The Kurds have an old saying, based on long and bitter experience, that they have no friends but the mountains. This refers to many instances when taking to the mountains was the only refuge from murder and mayhem.
The Kurds in Iraq have successfully built a strong, stable and dynamic autonomous region within Iraq and there is some progress towards fairness for Kurds in Turkey although there is a long way to go to achieve equality, while the plight of Kurds in Iran remains terrible. The other major struggle for the Kurds is in Syria.
Democrats will rejoice when Assad’s murderous regime is overthrown in Syria, where over 5,000 people have been gunned down in the streets and the regime desperately clings on to power.
Like any other country that has suffered at the hands of a totalitarian regime it will take time to effect a transition to democracy and great effort to avoid new conflicts based on suppressed ethnic divisions.

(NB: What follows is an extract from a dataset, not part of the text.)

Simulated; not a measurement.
{"step": "Ir(Me-amd)(CO)2* → Ir(Me-amd)(CO)* + CO*", "abbreviations": {"Me-amd": "N,N'-dimethylacetamidinate, C4H9N2"}, "face": "IrSi(011)", "about": "Part of a network of reactions for the thermal atomic layer deposition of IrSi on itself. The slab was cut from the crystal at rev-vdW-DF2's lattice (a = 5.556, b = 3.295, c = 6.265 Å), and is 7.4 Å thick, with its lowest 50% of atoms held and Si outermost. In rev-vdW-DF2 it had the lowest surface energy, by only 1 to 3%, of 38 endings of 9 low-index faces that aren't polar, each in its smallest cell, at chemical potentials midway between those of the film's equilibria with its two neighbouring solids. In rev-vdW-DF2's tests of this slab with Cl, CO and an adatom, a finer k-mesh than the energies' moved an energy of adsorption by up to 0.03 eV (1.6%), and more held layers by 0.07 eV (4.1%), where the percentages are of those energies' mean size.", "method": "Plane-wave PAW DFT in our DFT code. rev-vdW-DF2 made the structures and vibrations, from starts that learned potentials proposed, and r²SCAN+rVV10, optB88-vdW and RPBE are single points on those structures. optB88-vdW is close kin to rev-vdW-DF2, so their agreement shows little, and RPBE has no dispersion, so it binds large fragments too weakly. A star marks what is adsorbed. Each fragment is alone in its cell on a clean face, where a film that grows is crowded and rough. Energies are electronic, with no zero-point energy unless they say so. The slab is Ir48Si48, with its lowest 48 atoms held, in a cell of 1.57 nm² by 25 Å, with a dipole correction. Its k-mesh is 2×2 shifted for structures and 2×2 shifted for energies, which are extrapolated from a Gaussian smearing of 0.2 eV. Each energy had a search for lower electronic states. rev-vdW-DF2's also tested for a magnet, and the other methods have spin only where it found one. Reactants and products are each at their lowest found, and apart, from runs that aren't among those timed here. For a metal complex that any cycle doses, a whole silane, H2, O2, O3 and N2O, that is only among the forms in which it lands from the gas. Free molecules and solids were relaxed in rev-vdW-DF2 too, in cells and meshes of their own, and each method has one cutoff for them and the slab. Atoms count as bonded within 1.22 times the sum of their covalent radii plus 0.1 Å, and hollows of different stacking aren't told apart.", "search": "The learned potential PET-MAD began 18 scans and 40 guesses with the bonds half made, and refined the lowest, which it also tried at 24 other places. Another learned potential climbed from 32 copies of the lowest tops. DFT tried 2 of the lowest paths, and a lower one may exist. Moves between sites and conformers are taken to be faster than the step. One calculator jumped between all these structures, which is the likely cause of any warning on its trajectory's energy.", "known_errors": ["Against 15 barriers of small molecules on Ru, Rh, Ir and NiAl, derived from measurements (three are those of functionals that match molecular beams, one of them RPBE), the mean absolute error was 0.41 eV (46% of the mean size) in rev-vdW-DF2, 0.50 (55%) in r²SCAN+rVV10, 0.35 (39%) in optB88-vdW and 0.16 (18%) in RPBE. On average rev-vdW-DF2 put the 7 from the gas 0.56 eV (77%) too low, the 5 splittings on the surface 0.29 eV (31%) too low and the 3 recombinations 0.28 eV (22%) too high. In rev-vdW-DF2, 29 differences between them of over 0.2 eV (0.87 on average) were 58% off, and 86% had the right sign. So rev-vdW-DF2 missed our pass mark (0.2 eV and 25%, with differences under 50% off and 85% right in sign). RPBE met it. Trends between faces are barely tested. No measured case had a halogen, a precursor or a large ligand, or was on Mo or a silicide.", "In all 26 whole reactions that were checked against tabulated enthalpies (of metal halides, carbonyls and RuO₄), all four methods put the way from the gaseous precursor to the film too far uphill, by a mean 1.6 to 1.9 eV a molecule (47% to 57% of the mean size). Their spread doesn't show this error, and how it's shared among the steps is unknown.", "A random 162 steps were searched again on PET-MAD alone, about three times as hard and from another seed. In rev-vdW-DF2 its top was over 0.1 eV lower (about 14% of a typical barrier) in 24, and that much higher in 11. Only 10 of the lower ones were converged saddles that lead to the products, and those were at most 0.5 eV lower.", "As a test of the program alone, VASP made r²SCAN+rVV10 single points on the same structures for 83 steps of smaller fragments without spin. Its barriers differed from our DFT code's by a mean 0.003 eV (0.5% of their mean size), and by at most 0.01."], "outcome": "The top is a saddle that was converged on DFT's forces, with a negative curvature along its mode. DFT relaxations from its two sides gave the structures before and after it.", "top_above_the_reactants_eV": {"rev-vdW-DF2": 0.63, "r²SCAN+rVV10": 0.79, "optB88-vdW": 0.53, "RPBE": 0.47, "range": "0.32 eV, 53% of their mean size (0.26 eV without RPBE)"}, "top_above_the_free_molecule_eV": {"rev-vdW-DF2": -2.93, "r²SCAN+rVV10": -3.36, "optB88-vdW": -2.9, "RPBE": -0.95, "range": "2.41 eV, 95% of their mean size (0.46 eV without RPBE)", "signs": "agree"}, "reaction_energy_eV": {"rev-vdW-DF2": -0.31, "r²SCAN+rVV10": -0.26, "optB88-vdW": -0.36, "RPBE": -0.46, "range": "0.20 eV, 58% of their mean size (0.10 eV without RPBE)", "signs": "agree"}, "rates": {"about": "By transition-state theory, at kT/h over the highest in free energy of the top and the two sides, with no tunnelling, diffusion or count of equivalent paths. Where two fragments meet, a constant is per site, and is to be multiplied by both coverages. The adsorbate's atoms vibrate harmonically on a rigid slab, with imaginary modes and those under 50 cm⁻¹ raised to that, which understates the entropy of what is loosely bound.", "°C": [200, 300, 400], "forward": {"rev-vdW-DF2_zero_point_change_to_the_top_eV": -0.02, "rev-vdW-DF2_prefactor_over_the_top_at_300_°C_per_s": "2.2e+13", "log10_rate_constant_per_s": {"rev-vdW-DF2": [6.8, 8.0, 8.8], "r²SCAN+rVV10": [5.1, 6.6, 7.7], "optB88-vdW": [7.9, 8.9, 9.6], "RPBE": [8.5, 9.4, 10.1], "range": [3.4, 2.8, 2.4], "range_without_RPBE": [2.8, 2.3, 1.9]}}, "backward": {"rev-vdW-DF2_zero_point_change_to_the_top_eV": 0.0, "rev-vdW-DF2_prefactor_over_the_top_at_300_°C_per_s": "3.4e+12", "log10_rate_constant_per_s": {"rev-vdW-DF2": [2.5, 4.3, 5.5], "r²SCAN+rVV10": [1.4, 3.3, 4.7], "optB88-vdW": [3.1, 4.8, 5.9], "RPBE": [2.7, 4.4, 5.6], "range": [1.7, 1.5, 1.2], "range_without_RPBE": [1.7, 1.5, 1.2]}}, "from_the_gas": {"about": "Of an ideal gas that is trapped at every collision, and then either leaves or takes this step, on 15 sites a nm².", "collisions_per_site_and_s_at_10_Pa": [4400.0, 4000.0, 3700.0], "log10_chance_per_collision": {"rev-vdW-DF2": [0.0, 0.0, 0.0], "r²SCAN+rVV10": [0.0, 0.0, 0.0], "optB88-vdW": [0.0, 0.0, 0.0], "RPBE": [0.0, -0.2, -1.0], "range": [0.0, 0.2, 1.0], "range_without_RPBE": [0.0, 0.0, 0.0]}}}, "in_rev-vdW-DF2": {"apart": {"Ir(Me-amd)(CO)2*": "Ir to 3 Ir and 2 Si; N to 1 Si; C to 1 Ir and 1 Si; O to 1 Si", "Ir(Me-amd)(CO)*": "Ir to 3 Ir and 2 Si; N to 1 Si", "CO*": "C to 2 Ir"}, "along_the_path": {"before": {"eV_against_the_top_on_the_structures_mesh": -0.56, "parting_Ir1–C19_Å": 2.03, "bonded": "Ir to 3 Ir and 2 Si; N to 1 Si; C to 1 Ir"}, "top": {"eV_against_the_top_on_the_structures_mesh": 0.0, "parting_Ir1–C19_Å": 2.49, "bonded": "Ir to 3 Ir and 2 Si; N to 1 Si; C to 1 Ir"}, "after": {"eV_against_the_top_on_the_structures_mesh": -0.16, "parting_Ir1–C19_Å": 3.12, "bonded": "Ir to 4 Ir and 2 Si; N to 1 Si; C to 1 Ir"}}, "at_the_top": {"bonds_to_the_slab_Å": {"Ir1–Si(s)": [2.44, 2.84], "Ir1–Ir(s)": [2.75, 2.89, 3.0], "N6–Si(s)": [1.82], "C19–Ir(s)": [1.93]}, "own_bonds_Å": {"C2–N6": 1.47, "N6–C7": 1.36, "C7–C8": 1.5, "Ir1–N12": 2.15, "C7–N12": 1.33, "N12–C13": 1.47, "Ir1–C17": 1.84, "C17–O18": 1.16, "Ir1–C19": 2.49, "C19–O20": 1.17}, "bader_charge_e": -0.81, "bader_charges_e": {"Ir1": 0.14, "C2": 0.31, "N6": -1.39, "C7": 1.01, "C8": 0.01, "N12": -1.07, "C13": 0.31, "C17": 0.93, "O18": -1.11, "C19": 0.9, "O20": -1.12}, "work_function_eV": {"clean": 4.95, "with_it": 4.32}, "d_band_centre_of_the_bonded_atoms_when_clean_eV": -2.12, "largest_move_of_a_slab_atom_Å": 0.36, "wavenumbers_cm-1": "132i 53 57 61 63 76 82 93 109 123 132 146 212 221 242 263 268 275 319 395 400 421 422 463 507 514 521 539 644 826 963 994 1024 1086 1094 1108 1123 1153 1335 1354 1377 1409 1409 1428 1438 1442 1453 1460 1494 1891 1971 2912 2923 2926 2973 2994 3003 3028 3036 3076", "structure_Å": "Ir1 0.00 0.00 1.25; C2 3.69 -2.75 2.67; H3 3.26 -2.98 3.66; H4 4.76 -2.54 2.77; H5 3.58 -3.64 2.04; N6 2.96 -1.65 2.02; C7 2.75 -0.48 2.67; C8 3.63 -0.14 3.84; H9 3.14 0.51 4.56; H10 4.54 0.37 3.47; H11 3.97 -1.05 4.36; N12 1.86 0.41 2.24; C13 1.91 1.77 2.79; H14 1.37 1.83 3.75; H15 1.43 2.45 2.08; H16 2.94 2.12 2.94; C17 -0.84 0.27 2.86; O18 -1.35 0.45 3.90; C19 -1.47 -2.01 1.40; O20 -1.41 -2.71 2.33; Si(s) -0.08 0.05 -1.59; Ir(s) 0.64 -2.12 -0.78; Ir(s) 2.17 0.45 -0.60; Ir(s) -1.98 -1.17 -0.26; Si(s) -1.75 1.28 0.13; Si(s) 2.87 -1.74 0.20"}}, "run_times": ["a search for a fragment's poses with the learned potential PET-MAD (116 atoms): 2,002 s on 16 vCPUs (Intel Xeon).", "a search for a step's saddles with the learned potential PET-MAD (116 atoms): 1,951 s on 16 vCPUs (AMD EPYC).", "rev-vdW-DF2 search for a saddle and its ends in our DFT code, with the learned potential PET-MAD choosing the steps (116 atoms): 826 s on 16 vCPUs (AMD EPYC).", "rev-vdW-DF2 relaxation of a slab in our DFT code (96 atoms): 55 s on 16 vCPUs (AMD EPYC).", "rev-vdW-DF2 single point on a slab in our DFT code, with a search for lower electronic states, 3 runs (96 to 116 atoms): 29 to 337 s each on 16 vCPUs (AMD EPYC).", "r²SCAN+rVV10 single point on a slab in our DFT code, with a search for lower electronic states, 2 runs (96 to 116 atoms): 116 to 175 s each on 16 vCPUs (AMD EPYC).", "optB88-vdW single point on a slab in our DFT code, with a search for lower electronic states, 2 runs (96 to 116 atoms): 31 to 152 s each on 16 vCPUs (AMD EPYC, Intel Xeon).", "RPBE single point on a slab in our DFT code, with a search for lower electronic states, 2 runs (96 to 116 atoms): 21 to 62 s each on 16 vCPUs (AMD EPYC, Intel Xeon).", "searches for saddles and their ends with a learned potential, and not DFT (116 atoms): 40 s on one shared H100.", "rev-vdW-DF2 force constants of an adsorbate by finite differences in our DFT code, 4 runs (116 atoms): 616 to 1,634 s each on 16 vCPUs (AMD EPYC, Intel Xeon)."]}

The Syrian revolution could carry the seeds of such destructiveness unless its leading elements do more to enshrine pluralism now and fair treatment for all minorities.
The current regime is based on the minority Shia Alawites who are about 10 per cent of the population but are dominant in state and military institutions. Apart from those with blood on their hands they need guarantees that the new Syria won’t be based on simple majority rule by the Sunnis who are approximately 55 per cent of the population. Without it, many Alawites may conclude that they have no safe future and little interest in backing the overthrow of Assad.
The Kurds of Syria form another large national grouping of about 15 per cent of the population. Figures are rough since there has been no census for two generations.
The Syrian Kurds have suffered badly from Arab supremacist ideology and have sometimes been described as foreigners although they have been part of Syria since its formation.
The Kurds see themselves as ‘part and parcel of the Syrian revolution’, according to Dr Abdulhakim Bashar who I met just after he met the UK’s Middle East minister, Alistair Burt.
Dr Bashar, who is a paediatrician, is a veteran of Syrian Kurdish politics. He joined its Kurdistan Democratic party in 1976 and is now its general secretary as well as the elected head of the Kurdistan National Council which brings together 11 Kurdish parties and many independents, including women.
The KNC argues for political decentralisation in the new Syria and for the country to become a multicultural, multinational and multilingual nation.
He says that the Syrian Kurds seek to exercise their right to self-determination in a referendum in what he calls their ‘historical homelands’ but stresses that this will be within the current territory of Syria rather than seeking to change the borders.
That could take the form of either some form of federalism or autonomous regions. He is attracted by a Swiss-style system of cantons and the Kurds are campaigning for cultural rights including being able to speak Kurdish and their own schools and satellite broadcasting.
Dr Bashar also favours a secular constitution which separates religion from the constitution and could see the election of a Christian as president as well as enshrining women’s rights. He is deeply concerned by the lack of clarity in the Sunni-dominated Syrian National Council’s plans which talks unconvincingly about what it calls a civil society option.
Dr Bashar has asked the UK government to use its influence with Turkey which plays a pivotal role in supporting the Syrian opposition.
The Syrian Kurds have a difficult position to promote. They clearly want a united opposition to Assad but their history makes it essential for them to seek assurances that the new Syria will not revert to the historical pattern of oppression against the Kurds and other minorities.
The fall of the Assad regime will rightly be acclaimed but in what may yet to be a long and bloody revolution more and more people with influence should help lay the ground for a pluralist Syria. Lack of clarity on such essential questions could seriously impair the new Syria and make change more difficult. The Kurds of Syria need more friends rather than being forced to rely on the mountains in times of crisis.